Woman in Black

The Woman in Black made its stage debut in 1989. It still runs in the West End today. We’ve all been on a school trip to witness the chair that rocks itself, the face that looms from nowhere, the anguished scream of the spectral woman.

 

The film version has a lot going for it. The first production to bare the hallowed Hammer imprint since 1979, written by Jane “Kick Ass” Goldman and directed by James “Eden Lake” Watkins, it’s Daniel Radcliffe’s first lead role since he played some pesky kid known as Potter. From the off, it flaunts high-production. We swoop over visceral landscapes pockmarked with period detail. Cinematographer Tim Maurice-Jones seems to have strained the film through a Styxian fog, while Production Designer Kave Quinn truly pulls out all the stops on one hell of a haunted house.

Radcliffe plays Arthur Kipps, remodelled for the screen. Here he fathers a doting son and, still caught in mourning after the death of his wife, harbours a belief in the supernatural. Threatened with the sack, Kipps must do the lawyer equivalent of cleaning the Gents; leave London, trek to The Remote Rural North and deal with the muddled affairs of Alice Drablow, a mad old lady who lives in the warm and cosy Eel Marsh House at the end of a treacherous causeway. But the locals in nearby village Crythin Gifford don’t want this urbane stranger.
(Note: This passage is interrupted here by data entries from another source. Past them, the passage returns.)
crystal, symmetry, system, theory, result, lab value
AlB2-type ZrB2, -, -, DFT (PBEsol), crystal density 6.191 g cm⁻³; mean nearest-neighbor separation 2.058 Å; unit-cell parameter a 3.156 Å; c 3.508 Å; average Zr-site bond length (12 nearest neighbors) 2.529 Å, "density = 6.09 g/cm³ (hexagonal, from X-rays), a = 3.17, c = 3.532 Å (polycrystal, X-ray diffraction)"
CoRhAl3, P3m1, -, DFT (PBEsol), crystal density 5.647 g cm⁻³; mean nearest-neighbor separation 2.454 Å; unit-cell parameter a 4.072 Å; c 4.972 Å; average Rh-site bond length (11 nearest neighbors) 2.594 Å, -
B2 RuHf, Pm-3m, -, DFT (PBEsol), crystal density 14.14 g cm⁻³; mean nearest-neighbor separation 2.773 Å; unit-cell parameter a 3.202 Å; average Hf-site bond length (8 nearest neighbors) 2.773 Å, a = 3.233 Å (diffraction)
Cu3Sn, Pm-3m, -, DFT (PBEsol), crystal density 9.273 g cm⁻³; mean nearest-neighbor separation 2.696 Å; unit-cell parameter a 3.812 Å; average Cu-site bond length (12 nearest neighbors) 2.696 Å, Cu3Sn (phase not stated): density = 8.9 g/cm³ (298 K)
rock-salt PbSe, Fm-3m, +2.25% biaxial strain in the (001) plane, DFT (PBEsol), crystal density 8.026 g cm⁻³; mean nearest-neighbor separation 3.040 Å; min. Pb–1NN distance 3.040 Å; maximum first-shell Pb–neighbour separation r_max 3.120 Å; lattice strain perpendicular to the (001) planes -0.377 %, unstrained PbSe (Fm-3m): density = 8.1 g/cm³ (300 K)
YScCu2, #225, -, DFT (PBEsol), crystal density 5.901 g cm⁻³; mean nearest-neighbor separation 2.878 Å; unit-cell parameter a 6.648 Å; average distance from Y to its 8 nearest neighbors 2.878 Å; average distance from Sc to its 8 nearest neighbors 2.878 Å, -
Ga2AlPSb2, #119, -, DFT (PBEsol), crystal density 4.730 g cm⁻³; mean nearest-neighbor separation 2.531 Å; unit-cell parameter a 4.176 Å; c 17.75 Å; average Sb-site bond length (4 nearest neighbors) 2.623 Å, -
MgZnO2, #186, -, DFT (PBEsol), crystal density 4.256 g cm⁻³; mean nearest-neighbor separation 1.972 Å; unit-cell parameter a 3.243 Å; c 10.43 Å; average O-site bond length (4 nearest neighbors) 1.976 Å, -
GaAs, -, uniaxial strain ∥ [001]: +1.5%, DFT (PBEsol), crystal density 5.187 g cm⁻³; mean nearest-neighbor separation 2.468 Å; min. As–1NN distance 2.468 Å; maximum first-shell As–neighbour separation r_max 2.468 Å; average Poisson strain -0.466 %, unstrained GaAs (F-43m): density = 5.31 g/cm³ (crystalline)
Ta3Sn, #223, -, r2SCAN meta-GGA, crystal density 14.77 g cm⁻³; mean nearest-neighbor separation 2.728 Å; unit-cell parameter a 5.299 Å; average Ta-site bond length (14 nearest neighbors) 3.079 Å, a = 5.276 Å (A15)
AlBN2, #115, -, DFT (PBEsol), crystal density 3.389 g cm⁻³; mean nearest-neighbor separation 1.693 Å; average distance from B to its 4 nearest neighbors 1.643 Å; average distance from Al to its 4 nearest neighbors 1.842 Å, -
zircon-type ZrSiO4, -, -, DFT (PBEsol), crystal density 4.644 g cm⁻³; mean nearest-neighbor separation 1.715 Å; c 5.986 Å, "density = 4.7 g/cm³ (zircon, 298 K), c = 6.015 Å (zircon, X-ray diffraction)"
zinc-blende ZnS, F-43m, -1.5% uniaxial strain along [001], DFT (PBEsol), crystal density 4.221 g cm⁻³; mean nearest-neighbor separation 2.318 Å; min. S–1NN distance 2.318 Å; maximum first-shell S–neighbour separation r_max 2.318 Å; average Poisson strain 0.571 %, "unstrained ZnS (sphalerite, F-43m): density = 4.088 g/cm³ (at STP)"
Hf4CN3, Pm-3m, -, DFT (PBEsol), crystal density 13.76 g cm⁻³; mean nearest-neighbor separation 2.263 Å; unit-cell parameter a 4.525 Å; average distance from C to its 6 nearest neighbors 2.263 Å; average distance from N to its 6 nearest neighbors 2.263 Å, -
antifluorite Na2Te, -, -2.4% (001) biaxial strain, DFT (PBEsol), crystal density 3.133 g cm⁻³; mean nearest-neighbor separation 3.104 Å; min. Te–1NN distance 3.104 Å; maximum first-shell Te–neighbour separation r_max 3.104 Å; lattice strain perpendicular to the (001) planes 1.921 %, "unstrained Na2Te (fluorite, Fm-3m): density = 2.93 g/cm³ (X-ray)"
Tl, #194, -, DFT (PBEsol), crystal density 11.84 g cm⁻³; mean nearest-neighbor separation 3.380 Å; unit-cell parameter a 3.494 Å; c 5.424 Å; average Tl-site bond length (12 nearest neighbors) 3.437 Å, "density = 11.85 g/cm³ (α, hexagonal, 293 K), a = 3.456, c = 5.531 Å (alpha, hcp, 293 K)"
RbScS2, #166, -, DFT (PBEsol), crystal density 3.442 g cm⁻³; mean nearest-neighbor separation 2.753 Å; unit-cell parameter a 3.805 Å; c 22.45 Å; average Sc-site bond length (6 nearest neighbors) 2.596 Å, "a = 3.83 Å (single crystal, single-crystal X-ray diffraction)"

They seem caught in a collective torment – there’s a ghost in Drablow’s house, Kipps is told, and every time she is seen, a child dies. And so, while the rest of us would hotfoot it home for a Bornvil, a session with the slanket and maybe a cuddle, Kipps heads straight to the house.

And, for all intents and purposes, the story ends there, replaced by an escorted tour around a visiting theme park house of horrors. Radcliffe hears strange noise in far flung wing of the haunted house. He’s scared but brave. He goes to investigate. He opens door slowly, flame held aloft, jaw clenched, eyes wide. He sees the flash of a ravaged child, or the spectral woman of the title staring up at him. Radcliffe turns, still looking scared, and follows through the house. And repeat. For the rest of the film.

Woman in Black is out now in UK cinemas.